What are you currently reading?

Usually this question embarrasses me, as I don't read much contemporary fiction of the worthy sort; my colleagues have to take that responsibility. But I decided to chart my reading in a day instead of reporting to you only the sad fact that my bedside book is a mystery set in ancient Rome.

Today is a day that I'm not teaching, so I'll get a bit more reading done than normal. So far I've read some of an issue of the Times Literary Supplement that’s in the bathroom; instructions for how to fill out a complicated reference form for a graduate student applying for a scholarship; past letters of reference and evaluations for said student, and the new one as I wrote it and when it was done; some recipes for figs as I ate my lunch; and about fifty emails. It’s 12:30 pm, and I expect the rest of the day’s reading will include Acts IV and V of Othello, material for volunteer work that I do, some more recipes, another fifty or so emails, another couple of reviews in the TLS, and finally, at bedtime, a chapter or so of that Roman mystery.

What are your five favourite texts?

What are the top five texts that you find to be the most useful for teaching?

That’s too hard; so many. Paradise Lost teaches brilliantly, as does just about anything by Shakespeare. I love teaching what little Chaucer I know. My favourite course at the moment is English 350A, which we treat as a poetry reading workshop; so any poem that we study in that course is a favourite teaching text. There are some critical essays that are coin-droppers for students — Althusser’s essay on ideology and interpellation, for example, Kress and Van Leeuwen’s work on visual rhetoric, Barthes on semiotics. Anything that can produce that AHA feeling is wonderful to teach, and so much of the work that I get to deal with in my area is just that.

What texts have you had the most fun researching?
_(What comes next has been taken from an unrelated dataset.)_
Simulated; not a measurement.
{"formula": "RbCuUS3", "space_group": "Cmcm", "property": "lattice thermal conductivity", "of": {"temperature_K": 300}, "method": {"name": "the phonons' Boltzmann equation with three-phonon, four-phonon and isotope scattering but none by spins, and wave-like tunnelling between branches, on forces from r²SCAN", "program": "The DFT code, phono3py 4.13 and FourPhonon 1.3, with our own scripts for the force constants", "known_error": "Our test against measurement left out runs that failed such a check."}, "notes": ["The forces are those of the ferromagnetic state that was calculated, at 0 K. Heat that the spins carry is left out, and so is their scattering of phonons. That scattering would lower the lattice's part, above all where the spins are disordered. In our test at 300 K, MnF₂, MnO and MnTe, and NiO and Fe₂O₃ with a U, came out at 0.7 to 1.4 times their measured conductivities, but Cr₂O₃ at 3.4 times.", "An element's sites are numbered in the order in which the structure lists them.", "Wavevectors q are in the reciprocal axes of the conventional cell. After ≡ comes the shortest equivalent one.", "The vibrations are calculated without spin–orbit coupling, which can shift them with such heavy atoms.", "The remaining notes are on the crystal's structure and ground state.", "A partly filled 5f shell has several states in r²SCAN, and a calculation can end in one that is up to 0.1 eV per atom above the lowest, with another gap and another ranking of the magnetic orders.", "The ground state's moments on uranium are the spins alone, without the orbital moments that spin–orbit coupling brings. The real moments on uranium, and their order, may be quite different, or they may vanish.", "r²SCAN puts the filled 5f levels of uranium too high and the empty ones too low, so the real gap may be much wider than r²SCAN's.", "r²SCAN can choose the wrong magnetic order, or give one to a crystal that really has none."], "caution": "Some of these results are doubtful; see the notes after them.", "values": {"conductivity_W_per_m_K": null}, "structure": {"cell": {"a": 4.037, "b": 14.5, "c": 10.36}, "sites": [["Rb", "4c", 0, 0.2581, 0.25], ["Cu", "4c", 0, 0.5347, 0.25], ["U", "4a", 0, 0, 0], ["S", "4c", 0, 0.944, 0.25], ["S", "8f", 0, 0.3821, 0.5617]], "relaxed_in": "r²SCAN", "starting_structure": "a measured one from the Crystallography Open Database"}, "ground_state": {"method": "r²SCAN", "program": "dft", "energy_above_hull_meV_per_atom": 0, "magnetic_order": "ferromagnetic", "kind_of_order_is_decided_in_this_method": false}, "notes_on_the_results": {"notes": ["The conductivity isn't settled, since the fitted force constants miss the harmonic forces by 5.2%, where the limit is 5%. That is a failure of the fit, which in a magnet or a metal can come of the electrons changing their state as the atoms move.", "The solution itself came to 2.09 W/(m K), as a mean over directions. That and the figures below may be far off, and count as no values. The force constants were fitted to the forces in 118 randomly displaced supercells, with Born charges found by perturbation theory with PBEsol+U, on the crystal as relaxed in that, with a U of 4 eV on uranium.", "By direction, the solution came to 3.26 W/(m K) along a, 0.72 along b and 2.31 along c.", "The heat capacity is 1.54 MJ/(m³ K). In displacements as large as classical thermal motion's, the cubic forces are 24% of the harmonic ones. The strongest bonds set that figure, which says little of a loosely held atom. Over all the modes, most of which carry little heat, the phonons' widths are on average 2.3% of their frequencies. Four-phonon collisions make 16% of the scattering of those that carry the heat.", "Half of the heat is carried by phonons below 44 cm⁻¹, and nine tenths below 96, in a spectrum that reaches 319 and whose widest gap runs from 135 to 182. Half is carried by free paths of over 23 nm, in modes that hold 1.6% of the heat capacity. Half is carried by phonons that are faster than 1.9 km/s, and half by those that live longer than 12 ps. These medians follow whichever modes still carry the heat, so more scattering can raise them. Those figures are of the mean over directions. In the worst one, half of the heat is carried by modes that hold 0.24% of the heat capacity, and the carriers' velocities have a median component that way of 1.2 km/s, and their lifetimes a median of 17 ps. In the best, those are 1.2%, 1.6 km/s and 12 ps.", "By frequency, in steps of 20 cm⁻¹ from zero, the shares of the heat are 11, 33, 26, 16, 6, 4 and 1%, with 4% above 140. By branch, counted from the lowest at each wavevector, the first 6 carry 14, 16, 27, 11, 6 and 4%, and the other 30 together 22%.", "These are the 8 modes with the largest shares of the heat on this mesh of 750 wavevectors, each with its number of equivalent wavevectors, its frequency, speed and lifetime, and their joint share: branch 3 at q = (1/15, 0, 0), ×2, 24 cm⁻¹, 4.2 km/s, 56 ps, 3.3%; branch 3 at q = (0, 0, 1/5), ×2, 29 cm⁻¹, 4.0 km/s, 46 ps, 3.1%; branch 3 at q = (0, 1/5, 1/5), ×4, 30 cm⁻¹, 3.8 km/s, 21 ps, 2.0%; branch 3 at q = (1/15, 1/5, 1/5), ×8, 35 cm⁻¹, 3.3 km/s, 14 ps, 1.7%; branch 2 at q = (1/15, 0, 1/5), ×4, 24 cm⁻¹, 2.8 km/s, 33 ps, 1.6%; branch 3 at q = (1/15, 1/5, 0), ×4, 27 cm⁻¹, 3.8 km/s, 19 ps, 1.5%; branch 2 at q = (1/15, 0, 0), ×2, 13 cm⁻¹, 2.4 km/s, 77 ps, 1.5%; branch 2 at q = (1/15, 1/5, 1/5), ×8, 26 cm⁻¹, 2.5 km/s, 20 ps, 1.5%. The modes nearest Γ also stand for the longer waves that the mesh misses, so their shares, and those of the lowest frequencies, depend on the mesh. The four-phonon rates are sampled at random, so the lifetime and share of a mode that is scattered mostly that way can be far off.", "It would be 26% higher without four-phonon scattering, 1% higher with one isotope of each element, and 3% lower by relaxation times, which treat every collision as resisting the flow. Tunnelling between modes gives 5% of it, or 0.10 W/(m K), which is left out of the shares of the heat above. Our own correction for the longest sound waves, which phono3py's mesh samples poorly, gives 10% of the conductivity. In grains of 100 nm, whose walls scatter every phonon, it is 1.58 W/(m K), or 76% as much. That includes 0.10 W/(m K) of tunnelling, which was calculated again with the walls' scattering added to the modes' widths. Of the heat in those grains, tunnelling aside, half is carried below 50 cm⁻¹ and nine tenths below 106, and the lowest three branches carry 48%. With tunnelling, the conductivity within such a grain is 2.48 W/(m K) along a, 0.52 along b and 1.74 along c. Tunnelling isn't calculated again for the mean values without four-phonon scattering and with one isotope of each element, but is held at 0.10 W/(m K).", "By the fitted force constants, the lowest optical mode at Γ is 47 cm⁻¹, with 48% of its kinetic energy on U, 41% on Rb and 11% on S; and the lowest mode of the waves that double the cell, at the zone-boundary point q = (1, 0, 0) ≡ (0, 1, 0), is 21 cm⁻¹, moving the atoms mostly along c, with 59% of its kinetic energy on U, 22% on S (14% on S2) and 15% on Cu. Under 40 cm⁻¹ the fit can be off by tens of cm⁻¹, and can hide a weak instability. A mode can be low because its atoms are heavy, so these shares needn't show which atom is held most loosely.", "Its harmonic spectrum, by frozen waves, isn't settled, since in the runs for the forces the crystal didn't keep the energy or the gap with which it relaxed. So its stability isn't known, and the same may have spoilt the numbers here.", "The remaining notes are on the crystal's structure and ground state.", "The magnetic order is undecided, since the lowest states are too close to rank with confidence.", "The magnetic order is in doubt, since the runs that ranked the orders may have filled the orbitals differently."]}, "run_times": {"this_property": ["Drawing of randomly displaced supercells: 1 s on 4 vCPUs (AMD EPYC).", "r²SCAN single point, 122 runs (spin-polarised): from 70 s (36 atoms, 3×3×3 k-mesh) to 21 min (60 atoms, 24 k-points) on 16 vCPUs, summing to 9.1 h.", "PBEsol+U single point, 6 runs (12 atoms, spin-polarised): from 18 s (20 k-points, light settings) to 2.2 min (45 k-points) on 4 vCPUs (AMD EPYC), summing to 5.5 min.", "PBEsol+U single point (12 atoms, 45 k-points, spin-polarised): 95 s on 16 vCPUs (AMD EPYC).", "PBEsol+U search for the lowest filling of the orbitals, 3 runs (12 atoms, 10 k-points, spin-polarised, light settings): 23 s to 1.7 min each on 4 vCPUs (AMD EPYC), summing to 3.6 min.", "PBEsol+U relaxation (12 atoms, 48 k-points, spin-polarised, 7 steps): 3.8 min on 4 vCPUs (AMD EPYC).", "PBEsol+U relaxation, 3 runs (12 atoms, spin-polarised): from 41 s (45 k-points, 2 steps) to 83 s (144 k-points, 2 steps) on 16 vCPUs (AMD EPYC), summing to 3.4 min.", "PBEsol+U single point with band energies, 2 runs (12 atoms, 144 k-points, spin-polarised): 39 s (bands at 83 k-points) and 45 s (bands at 31 k-points) on 16 vCPUs.", "PBEsol+U DFPT permittivity and Born charges with their ground state (12 atoms, 81 k-points, 288-point k-mesh for the field's response in a reduced basis, spin-polarised): 6.7 min on 16 vCPUs (AMD EPYC).", "phono3py and FourPhonon, phonon Boltzmann transport with three-phonon scattering and randomly sampled four-phonon processes, after a fit of force constants to given forces (12 atoms, 750 three-phonon q-points): 4.0 min on 16 vCPUs (Intel Xeon).", "Together these used 151 vCPU-hours."]}}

I’ve switched this around from texts to topics. My most fun research has been the recent work on illustrations and diagrams, and how they relate conceptually to literature in the early modern period. I’ve looked through hundreds of manuals on gardening, military strategy, embroidery and plasterwork, dozens of natural histories and artist’s instruction books, and hundreds of works about those topics. I just love working with old books, and unfolding illustrations that have been tucked away for centuries is awe-inspiring. I love the atmosphere of rare book libraries; I especially like to work at the Folger Shakespeare Library, which is so comfortable. I also love to work in the Bodleian in Oxford; such a beautiful setting.

My next most fun research was my dissertation research, which was an edition of a diary written by a woman in the early 17th century. I had to locate and work with manuscript copies of the diary, and figure out their relationship to the lost original and to each other. The manuscript that I edited was at a great house in England that is also a safari park; quite disconcerting, but a little magical, to drive up the long approach to the house and see giraffes in the fields and hippos in the ponds. Anne Clifford had houses in the north of England, so I also “had” to go visit them. I am quite devoted to her and her things — cranky, eccentric, autocratic, but very intriguing.

What would you be if you weren't an English professor?

Can’t imagine. I’m so lucky that I am an English professor. Otherwise I would be something else, wishing I were an English professor.